Graphic Novels: How to Format Your Script

Not long ago, I saw a call for authors to write nonfiction graphic novels.  Sounds great, but I don’t illustrate and I have no clue how to format the manuscript.  I tried looking it up online and . . . nada.

Part of my problem may have been that I was using the wrong lingo.  It is a graphic novel script.  I discovered this reading The Art of Comic Book Writing by Mark Kneece.

Kneece recommends three steps to writing.

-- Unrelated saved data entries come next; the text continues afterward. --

- lithium pertechnetate [No. 63]: PET-OMat-S (machine-learned potential) (remark: without LO-TO splitting) highest zone-center phonon 931 cm-1
- Sn2Nb6As [No. 189]: PBEsol (remark: without LO-TO splitting) highest zone-center phonon 308 cm-1
- CdMn2SSe2 [Imm2]: MACE-MPA-0 (machine-learned potential) (remark: not the ground state; without LO-TO splitting) highest zone-center phonon 270 cm-1
- Pd2CoFe [No. 47]: SevenNet-l3i5 (machine-learned potential) (remark: without LO-TO splitting) highest zone-center phonon 270 cm-1
- SnScBr5 [No. 71]: PET-MAD-S 1.6 (machine-learned potential) (remark: without LO-TO splitting) highest zone-center phonon 218 cm-1
- ordered Cd0.5Hg0.25Zn0.25Se [No. 6]: Stillinger-Weber (force field) (remark: without LO-TO splitting) highest zone-center phonon 304 cm-1
- ZrIn4Te4 [No. 2]: PET-OMAD-S+D3(BJ) (machine-learned potential) (remark: without LO-TO splitting) highest zone-center phonon 199 cm-1
- Mo9Ta2 [No. 12]: EAM (force field) (remark: without LO-TO splitting) highest zone-center phonon 258 cm-1
- Tl2Ca6O [No. 225]: PBEsol (remark: without LO-TO splitting) highest zone-center phonon 293 cm-1
- Ag6Si [No. 123]: PET-OMat-S (machine-learned potential) (remark: without LO-TO splitting) highest zone-center phonon 256 cm-1
- Cu3AuPd [No. 15]: EAM (force field) (remark: without LO-TO splitting) highest zone-center phonon 221 cm-1
- TaLaMg2O6 [No. 148]: SevenNet-l3i5 (machine-learned potential) (remark: without LO-TO splitting) highest zone-center phonon 736 cm-1
- NbY3O7 [No. 62]: PBEsol (remark: without LO-TO splitting) highest zone-center phonon 886 cm-1
- Sn5CuCo4 [No. 123]: PBEsol (remark: without LO-TO splitting) highest zone-center phonon 184 cm-1
- NbMo [Pm-3m]: r²SCAN (remark: without LO-TO splitting) highest zone-center phonon 255 cm-1
- tribromofluoromethane [No. 62], external pressure of 6 GPa: rVV10 (remark: without LO-TO splitting) highest zone-center phonon 965 cm-1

The first is know what goes on in each Act.  Act 1 establishes main character and story problem and is no more than 25% of the total page count. Act 2 is 65% of the page count more or less.  Character attempts to understand the problem and make progress. Act 3 is more or less 10% of the total page count.  The main character puts forth huge effort at great risk and, hopefully, succeeds.

Next, the writer figures out what happens on each page.  This is a great place to pinpoint problems in pacing.

Finally, the writer creates a full script.  At this point, the author is figuring out how many panels will go onto each page and how the action will flow.  Once the writer knows what goes on in each panel, it is time to start writing.  The script for a single panel will look something like this:

Panel 1 – Description should be written here.  Some writers create lengthy complex descriptions. Others are much briefer.  It is even okay to include photos for visual reference.

Caption: Narrative goes here.  This is the narrative text often at the top of the panel.  “The chase had begun…”

Jane Doe: Dialogue.  Keep it brief.

John Doe:  Dialogue.  Still keeping it brief.

SFX: Onomatopoeia sound noises here.  Kapow!

Panel 2 – Description, etc as in panel 1.

Unlike book manuscripts, much of this is single spaced.  That surprised me.  So did the proportion of story given over to each act. I’m more accustomed to a 25-50-25 split.

There’s a lot more to this than the little bit I’ve written here.  This book is very thorough and helps walk you through the various steps, warning against common pitfalls.  I’m going to wait to finish reading it until I have a specific idea.  Otherwise I’ll just forget it all by the time I need it.

But now that I have a clue . . . I’m going to start reading more graphic novels.  Waiting for inspiration.